Kharge, who assumed charge of the Home Department after the new Cabinet formation under Chief Minister D. K. Shivakumar, referred to the RSS as a “body of individuals” and said any organisation functioning at scale in public life should be answerable under the law. His remarks came after the arrest of Sudhir Bangera, who is accused of issuing a death threat to him on social media.
The minister linked the matter to the BJP’s defence of the RSS, asking the party to advise what he called its “political superiors” to prepare registration papers. He said the issue was not merely about processions or public events, but about whether a large organisation with wide social and political reach could remain outside ordinary systems of disclosure.
The RSS has long maintained that it does not require registration because it functions as a voluntary organisation and is recognised as a body of individuals. RSS chief Mohan Bhagwat had made a similar argument in Bengaluru last year, saying the organisation was not unconstitutional and that registration was not mandatory for such a body.
Kharge’s intervention revives a long-running debate over the legal position of unregistered organisations, their finances, and the extent to which state governments can demand disclosures when such bodies hold public events, collect contributions, or influence political mobilisation. Under tax law, a body of individuals may be treated as a person for limited purposes even if it is not incorporated, but registration under specific laws can affect obligations relating to accounts, donations, property, and legal liability.
The BJP is expected to resist the move strongly, viewing it as a political attempt to target the RSS through administrative pressure. Party leaders have previously accused Kharge of using the registration issue to deflect attention from governance and law-and-order questions. The RSS and its affiliates have also argued that their activities are voluntary, cultural, and socially rooted, not equivalent to those of a political party or commercial organisation.
Kharge has repeatedly questioned the RSS on funding, overseas-linked networks, and transparency. Earlier this year, he alleged that organisations associated with the Sangh Parivar should be subject to scrutiny over donations and financial flows. Those remarks triggered sharp criticism from the BJP and the Vishva Hindu Parishad, which accused him of maligning nationalist organisations.
The confrontation has acquired added weight because Kharge now heads the Home Department, giving him administrative responsibility over policing, permissions for public gatherings, processions, and security assessments. His comments indicate that the state government may examine documentation requirements more closely when RSS-linked activities seek permission for route marches or public programmes.
The Chittapur MLA, son of Congress president Mallikarjun Kharge, has positioned the issue within a broader argument about constitutional accountability. He has maintained that groups active in public life cannot demand privileges while avoiding scrutiny. His critics argue that the Congress is selectively targeting organisations aligned with the BJP while ignoring bodies close to its own political ecosystem.

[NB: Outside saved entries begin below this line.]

Computed values

compound  symmetry  system  method  remark  result  measured
SnGeSi2O8  P2  -  RS-DDH  -  computed widest gap near the Fermi level 5.989 eV; computed gap between filled and empty levels 5.989 eV  -
rubidium hexatitanate  C2/m  -  PBEsol  -  computed widest gap near the Fermi level 2.782 eV; computed gap between filled and empty levels 2.782 eV  -
Sr4GeS5  I4  neutral antisite S on the Ge sublattice (S_Ge), 40-atom supercell  HSE06  -  computed widest gap near the Fermi level 2.434 eV; computed gap between filled and empty levels 2.434 eV  -
magnesium iodide  P3m1  -  HSE06+D3(BJ)  -  computed widest gap near the Fermi level 4.403 eV; computed gap between filled and empty levels 4.403 eV  -
RbKAg2Te2  P-3m1  Co incorporated on the Ag sublattice (Co_Ag), substituted fraction x = 1/8  r2SCAN+rVV10  -  computed widest gap near the Fermi level 0.656 eV; computed gap between filled and empty levels 0.656 eV  -
K2GeSe3  P-1  P substituting for Se (site 1 of 3), 1 in 18  PBEsol  doubtful  computed widest gap near the Fermi level 0.896 eV  -
Mg3CdS2Se2  Cmm2  -  sX-LDA  -  computed widest gap near the Fermi level 2.702 eV; computed gap between filled and empty levels 2.702 eV  -
gamma-sodium molybdate  -  vanadium incorporated on the Mo sublattice, substituted fraction x = 1/4  DSH  -  computed widest gap near the Fermi level 3.943 eV; computed gap between filled and empty levels 2.879 eV; net spin moment of the cell 1 μB; largest spin moment on one atom 0.351 μB  undoped Na2MoO4 (Fd-3m): optical gap 4.57 eV (absorption edge from [F(R)hv]^2 plot, UV-Vis diffuse reflectance)
2H-ScCuO2  -  Mo incorporated on the Sc sublattice (Mo_Sc), substituted fraction x = 1/8  r2SCAN0  -  computed widest gap near the Fermi level 3.951 eV; computed gap between filled and empty levels 3.951 eV; net spin moment of the cell 3 μB; largest spin moment on one atom 2.012 μB  undoped ScCuO2 (phase not stated): optical gap 3.3 eV
VPt3S4Se4  -  In incorporated on the Pt sublattice (In_Pt) (next to 3 S and 3 Se) in a sheet, substituted fraction x = 1/9  HISS  doubtful  computed widest gap near the Fermi level 0.802 eV  -
ordered ZnSe0.2Te0.8  Cm  neutral antisite Zn on the Te sublattice (Zn_Te) (site 4 of 4), 30-atom supercell  PBEsol+D3  -  computed widest gap near the Fermi level 0.447 eV; computed gap between filled and empty levels 0.447 eV  -
Tl2Hg3Se4  C2/c  neutral Tl vacancy (V_Tl), 36-atom supercell  r2SCAN+SOC  -  computed widest gap near the Fermi level 1.409 eV; computed gap between filled and empty levels 0.000 eV  undoped Tl2Hg3Se4 (C2/c): optical gap 1.57 eV (at an unstated temperature)
Pb3SnSSe3  Amm2  neutral Sn vacancy, 32-atom cell  HSE06  doubtful: the cells may differ in a second way, such as a distortion that only some of them made, so their differences needn't come from the stated change  computed widest gap near the Fermi level 0.508 eV; computed gap between filled and empty levels 0.508 eV  -
Hf2Sn2S5Se3  P3m1  Cl incorporated on the S sublattice (Cl_S) (site 4 of 5), substituted fraction x = 1/15  r2SCAN+D3(BJ)  doubtful  computed widest gap near the Fermi level 0.530 eV  -
GaAl7P8  P-42m  neutral Al vacancy (site 2 of 4), 64-atom cell  HISS  doubtful  computed widest gap near the Fermi level 1.333 eV  -
chalcopyrite zinc silicon arsenide  -  Te incorporated on the As sublattice (Te_As), 12.5% Te doping  HSE06  -  computed widest gap near the Fermi level 0.846 eV; computed gap between filled and empty levels 0.000 eV  undoped ZnSiAs2 (I-42d): band gap 1.74 eV (experimental pseudodirect gap quoted from Landolt-Börnstein)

The immediate political spark was the alleged threat against Kharge. Police arrested Bangera after a social media post was flagged as threatening the minister. Kharge used the episode to argue that abuse and intimidation were being normalised by groups aligned with the BJP, a charge the opposition has rejected.
Karnataka’s political climate has been unsettled since the leadership transition from Siddaramaiah to Shivakumar and the subsequent Cabinet allocation. Several ministers and aspirants have been lobbying over portfolios, while the BJP has sought to portray the government as distracted by internal tensions. The RSS registration issue gives the Congress a sharper ideological line at a time when the new administration is trying to assert authority.
For the RSS, the controversy touches a sensitive institutional question. Founded in 1925, the organisation operates through shakhas and affiliated networks rather than formal membership rolls. Its defenders see that structure as central to its voluntary character. Its critics say the same structure limits accountability despite the organisation’s influence across politics, education, labour, student activity, religious mobilisation, and civil society.